Get on board now—or get left behind.

And if you’ve felt that little tightening in your chest while scrolling… this episode is for you.

Because this conversation isn’t actually about whether AI is good or bad.

I use AI every single day. I love what it helps me do. It saves me time, helps me think more clearly, and supports the work I’m building.

But the way AI is being marketed right now? That deserves a real conversation.

In this episode, I’m unpacking the emotional pattern underneath all the urgency messaging and why so many smart, capable women are feeling anxious about technology they haven’t even decided they want to use.

Spoiler alert: this isn’t a new story.

The beauty industry told us we were behind.

Wellness culture told us our bodies needed fixing.

Productivity culture told us we weren’t doing enough.

Business culture told us we were peaking—or falling behind.

Now tech marketing is pressing the exact same button.

Same fear. New outfit.

This episode is your reminder that urgency is one of the oldest sales tactics in the book—and when you recognize it, you get your power back.

Inside this episode, we talk about:

What we unpack:

  • Why AI fear marketing feels so personal
  • The emotional “tightness” many women feel when they see urgency-based messaging
  • How the “you’re already behind” narrative has followed women for decades
  • Why midlife women are such a profitable target audience
  • The difference between using technology from curiosity vs. fear
  • How urgency hijacks your decision-making
  • The permission trap that keeps women chasing external validation
  • The question that instantly cuts through fear-based selling:
  • Who profits if I panic?

This isn’t an episode about opting out of technology.

It’s an invitation to opt out of fear-driven decision making.

Because the problem isn’t AI.

The problem is making life choices from panic instead of desire.

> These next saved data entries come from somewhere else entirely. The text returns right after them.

CaS2 (#15) / r2SCAN meta-GGA / volume 22 Å³ per atom
Hf2ZnN (#166), +2.4% biaxial strain in the (0001) plane / DFT (PBEsol) / volume 16 Å³ per atom
RhPt5 (#12) / optPBE-vdW / volume 16 Å³ per atom
GaB4P4Sb (I-4) / PET-OMat-S (machine-learned potential) / volume 14 Å³ per atom
Al4AsO3 (#139) / SevenNet-0 (machine-learned potential) / volume 13 Å³ per atom
Sr4GeS5 (#79), at 2 GPa / r2SCAN+rVV10 / volume 25 Å³ per atom
Cu3Te2 (#99) / optB88-vdW / volume 21 Å³ per atom
Ca2AuO2Cl (R-3m) / PET-MAD-S 1.6 (machine-learned potential) / volume 19 Å³ per atom
Cr2GaC (#160) / DFT (PBEsol) / volume 11 Å³ per atom
MoRh3Al2 (#123) / DFT-LDA / volume 13 Å³ per atom
PtSbSe (#31) / DFT (PBEsol) / volume 22 Å³ per atom
La2SeSHF (P3m1), 1 + 1 superlattice / SevenNet-l3i5 (machine-learned potential) / volume 20 Å³ per atom
Co4ZrTaSi4 (Cmmm) / SCAN / volume 13 Å³ per atom
CsInBr3 (#44), -1.5% biaxial strain in the (001) plane / DFT (PBEsol) / volume 42 Å³ per atom
TiRh2 (Cmmm), +1% biaxial strain in the (001) plane / DFT (PBEsol) / volume 14 Å³ per atom
NOF (#19), at 1.5 GPa / rVV10 / volume 12 Å³ per atom
TiHfN2 (#166) / r2SCAN+SOC / volume 11 Å³ per atom
LaZrPt2Ge2 (P-3m1) / DFT (PBEsol) / volume 20 Å³ per atom
HfZrMoN2 (#160) / DFT-LDA / volume 13 Å³ per atom
IrCu8 (I4/mmm) / DFT-LDA / volume 11 Å³ per atom
MgO2 (#205), +3% uniaxial strain along [001] / AM05 / volume 10 Å³ per atom
Hg2Zn2Se3S (#5) / PET-OMAD-S (machine-learned potential) / volume 24 Å³ per atom
CaPt2P4 (I4/mmm) / DFT (PBEsol) / volume 19 Å³ per atom
InAl2B2N5 (#44), +3% uniaxial strain along [001] / HSE06 hybrid DFT / volume 9 Å³ per atom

If you’ve been feeling pressure to catch up, reinvent yourself, or buy one more thing just to feel relevant, this conversation will hit home.

And Friday? I’m sharing my actual AI story—what I use it for, how I started, and what surprised me most.

Memorable Quote:

“You deserve to spend the rest of this decade making decisions from desire, not defense.”

Mentioned in This Episode:

  • Martha Stewart’s AI venture
  • Mel Robbins and the AI conversation
  • The rise of urgency marketing targeting women in business and midlife
  • AI as a practical tool vs. AI as a fear-based sales strategy

Your Invitation:

If this episode stirred something in you, pay attention this week.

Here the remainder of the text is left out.